Msangi’s refusal to merely reorient well-worn signifiers for superficial affect, thus stripping them of thematic import or grander relevance, however, allows their complications and consequences to emerge from her leisurely set-ups as spaced-out impediments amid an evenly-inlaid pathway of the quotidian, destabilizing but never decoupling. This understated rhythm, combined with the film’s multichambered design, circling back to a master shot — the family’s airport reunion, as Esther and Sylvia take turns embracing the exiled patriarch — as connective tissue between perspective switches, all of which take place on the precipice of some crescendo-building revelation, infuses pronounced, if brief, climactic moments with a bathetic remove and emphasizes instead the caesura of the ordinary wherein recuperation and recalibration can flourish. Unfortunately, such a gambit also proves counterintuitive approaching its finale, which sets previously crucial nodes on a collision course of happenstance, with little tonal propellant behind them, by-product of airtight screenwriting where dead space must be shorn away and resolution remains a phantom limb tethered to the irresolvable looseness of human affairs.
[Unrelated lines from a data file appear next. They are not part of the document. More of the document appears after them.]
Ca2BiSb (space group R3m), neutral Ca vacancy (site 2 of 2), 32-atom cell, from the pure elements by optB88-vdW (remark: doubtful: it includes the strain energy of another functional's geometry) → energy of formation 2.78 eV
Zr3CoSi3 (space group C2/m) by BEEF-vdW → DOS within ~0.4 eV of E$_F$ 0.558 states/eV per atom
ordered K$_{0.5}$Na$_{0.5}$Ta$_{0.5}$Nb$_{0.5}$S$_3$ (space group No. 1) by GGA-PBEsol (remark: doubtful) → Voigt-Reuss-Hill Poisson ratio ν$_{VRH}$ 0.316, polycrystalline transverse sound velocity 1.928 km s⁻¹, θ$_D$ from the mean sound velocity 228.8 K
strontium monoselenide (SrSe) (space group No. 194) by HSE06 hybrid DFT → atomic volume 30.9 Å^3/atom; vs measured: SrSe (Fm-3m): volume = 30.23 Å³/atom (diffraction)
CsCuF$_3$ (space group No. 140) by PET-MAD-S 1.6 (machine-learned potential) → K$_0$ 40 GPa
L12 VCo$_3$, Fe substituting for Co, 1/24 substitution by PET-OMat-S (machine-learned potential) → substitutional energy 0.12 eV
ScPtZn (space group Cmcm), neutral B interstitial, 36-atom cell by rev-vdW-DF2 → DOS within ~0.4 eV of E$_F$ 0.499 states/eV per atom
B19 TiAu(100) surface, 4.6 Å thick layer by HSE12s (remark: doubtful: the cells may be in different spin or electronic states, so their differences needn't come from the stated change) → WF 4.07 eV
Computed values

Within LDA, tetragonal Sc-Hf-Ga compound Sc₂HfGa₅ [I4mm, #107] is found to have a D(E) averaged from about 0.2 eV below to about 0.2 eV above EF of 0.490 states/eV per atom.
trigonal Ga₂Al₂AsSb₃ [P3m1, #156] was studied in optPBE-vdW, where its D(E) averaged from about 0.2 eV below to about 0.2 eV above EF equals 0.039 states/eV per atom.
Within SCAN, tetragonal Ti-W-Ru compound Ti₄WRu₃ [I4/mmm, #139] is found to have a D(E) averaged from about 0.2 eV below to about 0.2 eV above EF of 0.709 states/eV per atom.
rhombohedral barium palladium nickel silicide (BaPdNiSi) [R3m, #160] was studied in LDA, where its D(E) averaged from about 0.2 eV below to about 0.2 eV above EF equals 0.642 states/eV per atom and its Fermi velocity averaged over the Fermi surface equals 5.132 10⁵ m/s.
Within rSCAN, cubic V-Ni-Sn compound VNi₂Sn [Fm-3m, #225] (on the lattice of NbNi2Sn) is found to have a D(E) averaged from about 0.2 eV below to about 0.2 eV above EF of 1.062 states/eV per atom, a Fermi velocity averaged over the Fermi surface of 2.298 10⁵ m/s, a spin polarization near EF of 41.75 % and a maximum spin magnetic moment on a single atom of 1.953 μB.
tetragonal Hf-Ag-Cu compound Hf₄AgCu [P4/mmm, #123] was studied in HSE06, where its D(E) averaged from about 0.2 eV below to about 0.2 eV above EF equals 0.374 states/eV per atom, its Hill-averaged shear modulus GH equals 58.41 GPa, its Hill-averaged Young's modulus equals 150.0 GPa, its elastic tensor component C11 equals 201.5 GPa, its elastic tensor component C12 equals 64.47 GPa and its elastic tensor component C13 equals 88.36 GPa.
Within r2SCAN, tetragonal Mo-Cu-Zn compound MoCu₃Zn₂ [P4/mmm, #123] is found to have a D(E) averaged from about 0.2 eV below to about 0.2 eV above EF of 0.427 states/eV per atom, a ħω_p (directional average) of 6.997 eV, an intraband plasma frequency ωp (E ∥ ab) of 7.676 eV, an unscreened plasma frequency along c of 5.387 eV, a bulk resistivity × MFP, directional mean of 8.029 10⁻¹⁶ Ω m² and a ρ0λ within the basal plane of 6.829 10⁻¹⁶ Ω m².
When unstrained Ta (Im-3m) is measured, the plasma energy is 6.2 eV. Within PBEsol, cubic Ta [Im-3m, #229] (-1.2% uniaxial strain along [111]) is found to have a D(E) averaged from about 0.2 eV below to about 0.2 eV above EF of 1.328 states/eV per atom, a Fermi velocity averaged over the Fermi surface of 6.074 10⁵ m/s, a ħω_p (directional average) of 9.107 eV, an intraband plasma frequency ωp (E ∥ ab) of 9.106 eV, an unscreened plasma frequency along c of 9.111 eV and a bulk resistivity × MFP, directional mean of 4.121 10⁻¹⁶ Ω m².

First-principles data

r²SCAN gives Y₃PdAg₂ (P4/mmm) (at 0.5 GPa) an average DOS within approximately ±0.2 eV of the Fermi level of 0.670 states/eV per atom.

SOGGA gives Ba2PtAgN (P4/mmm) an average DOS within approximately ±0.2 eV of the Fermi level of 0.384 states/eV per atom.

LAK gives Cu₂PtNiAl₂ (P4mm) an average DOS within approximately ±0.2 eV of the Fermi level of 0.384 states/eV per atom.

LDA+SOC predicts that D022 TaNi₃ (I4/mmm) (-3.6% biaxial strain in the (001) plane, other dimensions held) has an average DOS within approximately ±0.2 eV of the Fermi level of 0.341 states/eV per atom and a ⟨vF⟩ of 4.650 10⁵ m/s.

Simulation summary

We ran HSE06 hybrid DFT on InAl6Sb7 (R3m) and found that its formation enthalpy is -0.3 eV/atom.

Simulation summary

v2-sregTM predicts that CaLaSe₂ in P4/mmm, #123 (+0.75% biaxial strain in the (001) plane) has a DOS within ~0.2 eV of EF of 0.361 states/eV per atom and a mean Fermi velocity ⟨vF⟩ of 6.798 10⁵ m/s.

Formula, Symmetry, Functional, Calculated Eg^dir [eV]
ditellurium pentoxide, P2_1, HSE, 3.42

Crystal & Symmetry & Theory & Result \\
\hline
francium thallium chloride (FrTl4Cl5) & No. 71 & r2SCAN+rVV10 & number of electrons in occupied 6s states per Tl atom 1.9; band center ε_6s − E_VBM of occupied Tl states -3.48 eV; number of electrons in occupied 6p states per Tl atom 0.7; number of electrons in occupied 3p states per Cl atom 5.5; band center ε_3p − E_VBM of occupied Cl states -1.92 eV \\
cesium strontium hydride (Cs2SrH4) & No. 139 & r2SCAN+rVV10 & number of electrons in occupied 5p states per Cs atom 6.0; band center ε_5p − E_VBM of occupied Cs states -7.99 eV; number of electrons in occupied 1s states per H atom 1.6; band center ε_1s − E_VBM of occupied H states -0.75 eV \\
Mn2AsTe2 & No. 166 & r2SCAN+rVV10 & number of electrons in occupied 3d states per Mn atom 5.5; centroid of the occupied Mn 3d PDOS (E_F = 0) -3.34 eV; number of electrons in occupied 4s states per As atom 1.8; centroid of the occupied As 4s PDOS (E_F = 0) -11.18 eV; number of electrons in occupied 4p states per As atom 4.1; centroid of the occupied As 4p PDOS (E_F = 0) -3.28 eV \\
Tl3OBr & No. 194 & r2SCAN+rVV10 & number of electrons in occupied 4p states per Br atom 5.3; band center ε_4p − E_VBM of occupied Br states -2.48 eV \\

Computed values

## GaAl3O6 (No. 148)
r2SCAN with HSE06 band edges results
p-type limit of E_F − E_V: 1.07 eV
n-type Fermi-level limit below the conduction band edge: 1.59 eV

## Al0.5Ga1.5Se3 (No. 9), substitutionally disordered alloy
DFT (r2SCAN) results
average Ga–Se nearest-neighbor distance: 2.43 Å
average Al–Se nearest-neighbor distance: 2.41 Å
DFT results

When zinc-blende CuCl is calculated with HSE06+D3, the optical dielectric constant is 3.78. In the lab, it shows an electronic permittivity of 3.61. We ran BLYP on GdFe3(BO3)4 (R32) and found that its isotropic shear modulus is 50.0 GPa, its orientation-averaged Young's modulus is 135 GPa, its orientation-averaged Poisson's ratio is 0.347, its elastic stiffness c11 is 272 GPa, its elastic stiffness c12 is 154 GPa and its elastic stiffness c13 is 85.0 GPa. When infinite-layer LaNiO2 is calculated with r²SCAN0, the formation energy per atom is -2.7 eV/atom. We ran DFT-r2SCAN on europium iron garnet (Eu3Fe5O12) and found that its cohesive energy per atom is 5.50 eV/atom. We ran CAM-B3LYP on α-Cd3P2 (on the r2SCAN structure) and found that its computed bandgap energy is 2.9 eV. Measurements on Cd3P2 (P42/nmc) find a band gap of 0.55 eV (tetragonal, low (cryogenic) temperature). When CaZn2N2 (P-3m1) is calculated with SCAN, the a-axis lattice constant is 3.435 Å and the length of lattice vector c is 5.958 Å. When it is measured, a = 3.464, c = 6.01 Å (powder X-ray diffraction). We ran PBE0 on blythite (Mn5Si3O12) and found that its spin magnetic moment of Mn is 4.39 μB. We ran optB88-vdW on alpha-SnS and found that its sound velocity, longitudinal is 3.37 km s⁻¹, its S-wave velocity VS is 1.97 km s⁻¹ and its characteristic Debye temperature Θ is 217 K. In experiments on it, the longitudinal speed of sound is 3715 m/s (ultrasonic pulse echo), the transverse speed of sound is 1701 m/s (ultrasonic pulse echo) and the Debye temperature is 270 K (orthorhombic, 80 K).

DFT results

Measurements on YTiGe (I4/mmm) find a volume of 20.85 Å³/atom (diffraction). r2SCAN+rVV10 gives YTiGe (I4/mmm, no. 139) a mean atomic volume of 21.0 Å^3/atom.
r2SCAN+rVV10 gives RbPt2Se3 (R-3m, no. 166) a formation energy per atom of -0.73 eV atom⁻¹.
HSE06 predicts that Cu2HgSnTe2Se2 (C2, no. 5) has a computed energy band gap of 0.37 eV.
RPBE gives the V2WO6 (103) surface (P42/mnm, no. 136) (slab: large) a RPBE-calculated hydrogen adsorption energy ΔE_H* of -0.01 eV, a RPBE-calculated nitrogen adsorption energy ΔE_N* of 0.79 eV and a DFT-RPBE ΔΔE_ads(H − N) of -0.805 eV.
r2SCAN+rVV10 gives FeAl31Bi16P16 (C2, no. 5) a shear modulus G of 36 GPa and a modulus of elasticity of 91 GPa.
HSE06+D3 predicts that ZnAlSbTe (R3m, no. 160) has a mean atomic volume of 27.8 Å^3/atom.
r2SCAN predicts that Co2Sn3S3 (R-3, no. 148) has a total magnetic moment per atom of 0.00 μB/atom.
PBEsol gives the Bi2Os2O7 pyrochlore (111) surface a surface energy per unit area of 1.09 J/m².
r2SCAN gives ZrTi (Pmma) a mean atomic volume of 20.5 Å^3/atom.
r2SCAN gives MoPd3 (R-3m) a mean atomic volume of 15.0 Å^3/atom.
r2SCAN, with faces that a learned potential relaxed and DFT didn't predicts that Sr2Cu(BO3)2 (P21/c, no. 14) has a nanoparticle formation energy ΔE_f at a size of 5 nm, using slab models relaxed only with a machine-learned interatomic potential of -2.527 eV atom⁻¹.
r2SCAN+U (on a learned potential's structures, which DFT didn't relax again where its forces were small, with any size correction from that potential's own relaxations) gives hexagonal perovskite BaNiO3 (remark: here with no correction for the supercell's size) an interstitial Cu migration barrier along the lowest-energy path of 0.911 eV.
In the lab, PbBi2S4 (Pnma) shows a volume of 25.19 Å³/atom (diffraction). HSE06+D3 gives PbBi2S4 (R-3m, no. 166) a mean atomic volume of 24.9 Å^3/atom.
r2SCAN gives the (11-20) surface of Zr3Ti2Si3 (P63/mcm) a surface energy per unit area of 2.36 J/m².
r2SCAN predicts that Pr3Ni4Ga4 (Immm, no. 71) has a ρ_calc of 7.40 g/cm^3, an energy relative to competing phases of 45 meV per atom and an electronic DOS g(E_F) of 0.79 per eV per atom.
r2SCAN predicts that Sm2RhAl4Ge2 (I4/mmm) (remark: 4f moments left out) has a total magnetic moment per atom of 0.00 μB/atom.
r2SCAN predicts that MnAlSi (I4mm, no. 107) has a ρ_calc of 5.13 g/cm^3, an energy relative to competing phases of 30 meV per atom and a cohesive energy of 4.12 eV atom⁻¹.
r2SCAN predicts that MnP-type RhSb has a bulk modulus B of 147 GPa.
HSE06 gives Rb2ZnSnTe4 (I-42m) a computed energy band gap of 1.58 eV.
r2SCAN gives the Sr3Ag2Ga9 (013) surface (Immm, no. 71) a work function φ of 3.04 eV.
RPBE predicts that ordered Hf0.25Zr0.75 (P63/mmc, no. 194) (remark: −1.80 eV and −1.88 eV on other faces) has an OH adsorption energy (RPBE) of -2.16 eV.
r2SCAN+rVV10 predicts that SrRuB (P4/nmm, no. 129) has a formation energy per atom of -0.31 eV atom⁻¹.
Measurements on LaAlO3 (Pm-3m) find a volume of 11.08 Å³/atom (diffraction). HSE06 predicts that cubic LaAlO3 (Pm-3m, no. 221) has a mean atomic volume of 10.8 Å^3/atom.
r2SCAN predicts that the Mg2Pt (321) surface (I4/mcm, no. 140) has a surface energy per unit area of 1.22 J/m².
Computed values

W₃TeSe₈ (R-3m)
functional: rVV10
remark: doubtful: the cell and its end members may not have kept one structure
mixing enthalpy with respect to R-3m TeSe₂ and R-3m WSe₂: 183.9 meV per atom

WTe3Se8 (R-3m)
functional: r2SCAN+rVV10
remark: doubtful: the cell and its end members may not have kept one structure
mixing enthalpy with respect to R-3m TeSe₂ and R-3m WSe₂: 33.01 meV per atom

WTeSe4 (P2/m)
functional: rVV10
remark: doubtful: the cell and its end members may not have kept one structure
mixing enthalpy with respect to R-3m TeSe₂ and R-3m WSe₂: 82.33 meV per atom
Simulation summary

r²SCAN gives orthorhombic Zn₇S₆Se (Imm2) (-0.5% biaxial strain in the (001) plane) an effective mass of electrons of 0.18 m₀.

GGA-PBEsol gives cubic thallium vanadium selenide (Tl₃VSe₄) (I4̄3m) an effective mass of electrons of 1.31 m₀.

Still, the memorability of Farewell Amor’s fussed-over landing hinges partly on a preceding sequence, also functioning as its centerpiece, granting us hard-won reprieve as we survey Sylvia’s nimbly choreographed dance routine. Msangi’s aforementioned adeptness at rendering physical expression comes to the fore here, uncovering beauty in human athleticism as fealty to external world-building peters out, transmuted into motion and freeing performance. These snatches of displaced euphoria recall Walter’s words earlier, on the limited opportunities afforded Black immigrants in a foreign land relative to their dreams and aspirations: “When we get to dance, that’s the one place where I can actually be myself… show myself.” Conspicuously, any references to foreign policy and geopolitical specifics are eschewed from spoken interactions, contextual furnishings ending at passing mentions of the Angolan Civil War that splintered Walter and Esther’s once-unsullied union and an Obama poster plastered atop a kitchen calendar, framed prominently in one scene to evoke the kernel of neoliberal bureaucracy as a necrosis festering within domestic interiors. This may, understandably, court disagreement in certain circles and frustrate audiences expecting a more impassioned excoriation of U.S. imperialism’s historical crimes and continued stranglehold over developing nations’ reconstructive efforts, but polemics would detract from the film’s portrait of individuals laboring against time’s ravages. Instead, there’s a common ground being carefully assembled here — cut loose from its support networks and beyond the purview of kindred spirits on the outside, we observe a family hobbling imperfectly into a thinning horizon, intimately acquainted with the fragility of its bonds but now, more than ever before, committed to soldiering on together.